The announcement came as ABC News prepared to release an interview with Meagan Broussard, a 26-year-old single mother from Texas who provided dozens of photos, emails, Facebook messages and cell phone call logs that she says chronicle a sexually-charged electronic relationship with Weiner that rapidly-evolved for more than a month, starting on April 20, 2011.

View an exclusive slideshow of images obtained by ABC News.

ABC News reached out to Weiner earlier today for comment about his possible ties to Broussard, but he did not respond to requests for an interview. At a press conference later, Weiner confirmed Broussard was one of the women with whom he sexted.

Broussard's story had threatened to expose the secret online life of one of the House Democrats' most popular members, and a man many considered a leading candidate for mayor of New York City.

It also raised new questions about Weiner's explanation for how a photo of a man's groin area ended up on his public Twitter feed on May 27. Today the congressman said he accidentally sent the image to a woman, Gennette Cordova, who was following him on Twitter, as a joke.

"I just chuckled," Broussard, a nursing student, said of her reaction to Weiner's initial response to the Twitter incident. "It would be one thing if he came out and said, 'Hey, so what?' But now he's saying he got hacked?"

Broussard said she received the same photo of a man's crotch on May 18 in an email from a man who she then believed was Weiner.

Weiner told ABC News last week that the Twitter incident was a "prank" on him, but he neither confirmed nor denied at the time that the photo depicted his body. "I am reluctant to say anything definitively about this," he said of the photo.

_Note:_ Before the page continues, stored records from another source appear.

Zn0.4Mg0.6WO4 exhibits a band gap of 4.76 eV. Going from Cu3LiSn2O6 to lithium tantalate, the band gap rises from 2.2 eV to 4.7 eV. What is the band gap of Sr2WO5? It is around 4.0 eV. CaV2O4's band gap is about 0.07 eV. Ti0.995V0.005O2 is a wide-gap material with a band gap of about 3.21 eV.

As measured, MnS is found to have a Curie-Weiss temperature of -530 K.
As measured, MnF4 (amorphous, 90 to 295 K) is found to have a Curie-Weiss temperature of -10 K.
GdCu2 was studied experimentally, and its Curie-Weiss temperature equals 7 K.
As measured, Ce2S3 is found to have a Curie-Weiss temperature of -57 K.
Fe1.67Ge (P63/mmc, Ni2In type (B8_2)) was studied experimentally, and its Curie-Weiss temperature equals 540 K.
EuCd (Pm-3m, CsCl type, sample with excess rare earth) was studied experimentally, and its Curie-Weiss temperature equals -3 K.
As measured, TbRh2Si2 (Curie-Weiss fit 150-300 K, along c) is found to have a Curie-Weiss temperature of 50 K.
As measured, TbAu2In (Fm-3m, L2_1 (Heusler)) is found to have a Curie-Weiss temperature of -7 K.
CrI2(H2O)5 (100 to 320 K) was studied experimentally, and its Curie-Weiss temperature equals 0 K.
Nd was studied experimentally, and its Curie-Weiss temperature equals -15 K.
CeOs2Si2 was studied experimentally, and its Curie-Weiss temperature equals -580 K.
As measured, CrI3 (fit above about 80 K) is found to have a Curie-Weiss temperature of 70 K.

Laboratory data

| composition | superconducting temperature [K], experimental |
|---|---|
| TaS2 (P63/mmc, 2H) | 1 |
| TaSe2 | 0.15 |
| LuNiBC (double-layer borocarbide) | 2.9 |
| HgBa2Ca2Cu3O8 (oxygen-excess O8+delta, 0.18 interstitial O4 per Hg) | 135 |
| Bi1.6Pb0.4Sr1.8Ba0.2Ca2Cu2.2Ni0.8O10.083 (ceramic, pellet pressed at 1.1 GPa before sintering, measured at ambient pressure) | 93 |
| YBa2Cu3O7 (film, onset of diamagnetism, films contain minor secondary phases) | 90 |
| Pb0.60Tl0.40 | 5.9 |
| Tl2Ba2CuO6 (Tl-2201, nominal formula, Tl:Ba:Cu = 0.6:0.628:0.372) | 12.4 |
| YBa2Cu3O7 (orthorhombic, resistive midpoint, oxygen content nominal) | 92 |
| TlBa2Ca2Cu3O9 (nominal oxygen content) | 110 |
| Ti0.3Nb0.7 (Im-3m, bcc) | 9.7 |
| HgMo6S8 (monoclinic Mo2S3 type, synthesised at high pressure, not Chevrel phase) | 6.3 |
| MoN (cubic, onset, approximate) | 12.5 |
| Re0.5W0.5 (D8) | 5.12 |
| TlBa2Ca3Cu4O11 (nominal formula, oxygen content variable) | 125 |
| MgB2 (approximate value) | 40 |
| YBa2Cu3O7 (polycrystal, single-phase, by extrapolation) | 92.5 |
| YBa2(Cu0.985Co0.015)3O7 (ceramic, maximum negative slope of anomaly) | 94 |
| Y0.95Pr0.05Ba2Cu3O7 | 90 |
| Nb3Al0.81Ge0.19 (Pm-3n, Cr3Si type) | 17.6 |
| LaOs2 (Laves phase) | 6.5 |
| HgBa2CuO4 (Hg-1201, oxygen-excess O4+delta, formal Cu valence +2.02) | 71 |
| YBa2Cu3O7 (ceramic, orthorhombic, resistive midpoint; nominal oxygen content, 7±δ) | 92 |
| Mo6Se7Br (Chevrel phase) | 7.1 |
| W (single run, not the mean) | 0.015538 |
| SmBa2Cu3O7 (oxygen content approximate) | 93.5 |
| Nb5Mo35Re15Ru35Rh10 (P63/mmc, hcp) | 7.54 |
| La1.84Sr0.16CuO4 (maximum of the doping series, approximate composition) | 38 |
| Bi2Sr2CuO6 (approximate, nominal composition) | 9 |
| Be (extremely pure, ordinary pressure) | 0.026 |
| ZrRuAs (P-62m, Fe2P type) | 8 |
| Mo0.05Si0.25V0.70 (Pm-3n, A15) | 5.59 |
CsPbBr2.1Cl0.9
Forbidden gap: 2.47 eV

CeClO
Forbidden gap: 3.05 eV

cesium nickel trichloride (CsNiCl3)
Forbidden gap: 3.51 eV

CsBa2SnS4Cl
Forbidden gap: 2.6 eV

niobium pentachloride (NbCl5)
Forbidden gap: 2.7 eV

Cs3Sb0.96Bi1.04Cl9
Forbidden gap: 2.83 eV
Reported measurements

Q: What static permittivity has been measured for CaTiO3 (ceramic, at 2 GHz)?
A: 170.

Q: What static permittivity has been measured for BaTiO3 (ceramic, at 1 MHz, 253 K)?
A: 980.

Task: give the experimental result for TeO2 (paratellurite, neither constant stress nor constant strain, along c).
Answer: static permittivity 24.9

Task: give the experimental result for Al2O3 (R-3c, ceramic, α, 99.5% pure, 3.87 g/cm3, at 1 MHz, 298 K).
Answer: static permittivity 9.7

Q: What static permittivity has been measured for Ca0.8Sr0.2TiO3 (ceramic, perovskite, at microwave frequency)?
A: 167.

Q: What static permittivity has been measured for Bi2ZnB2O7 (Pba2, orthorhombic, component eps33, constant stress, 298 K)?
A: 18.3.

Task: give the experimental result for ZnO (P63mc, wurtzite).
Answer: static permittivity 8.65

Task: give the experimental result for YAlO3 (Pnma, orthorhombic, at 1 MHz).
Answer: static permittivity 16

Broussard, who describes herself as disinterested in politics and previously unaware of Weiner, said that she has never met the congressman in person and doesn't "think he's a bad guy." And, she said, she participated in risque online chats -- as she has done with other men online -- with the man she presumed to be Weiner.

During one flirtatious Facebook chat last month, Broussard said, she issued the man on the other end a challenge.

"I asked him to take a picture and write 'me' on it so I would know," Broussard said in an interview.

The reply, she says, came moments later. Email records provided to ABC News by Broussard show that at 3:08 p.m. on May 5th she received a message from anthonyweiner@aol.com, which is listed as an email address for Weiner on one campaign document found online.

The message included an image of a man, who appears to be Weiner, sporting a tie and a wedding band, holding up the message "me" on a piece of white paper.

"I didn't think it was him," she says. "I thought for sure, 'why would someone in that position be doing this?'"

Broussard said she wanted to come forward now out of concerns for her own image as an aspiring nurse, and that of her 3-year-old daughter, should her identity be leaked online. More than a dozen photos sent by Broussard to anthonyweiner@aol.com and a second account she believed was Weiner's were obtained and licensed from her by ABC News.

"I have my own life, my own things where I'm from and I just wanted to go ahead with them. I thought I could just be private about it, but there's no reason for me to hide," she said. "I didn't do anything wrong. I don't know him. I'm just putting my story out there before anyone else tries to."

Broussard said she confided about her experiences with several close friends, including one with Republican political ties. The man, whom she declined to identify, encouraged her to share her story with Matt Drudge and conservative blogger Andrew Breitbart.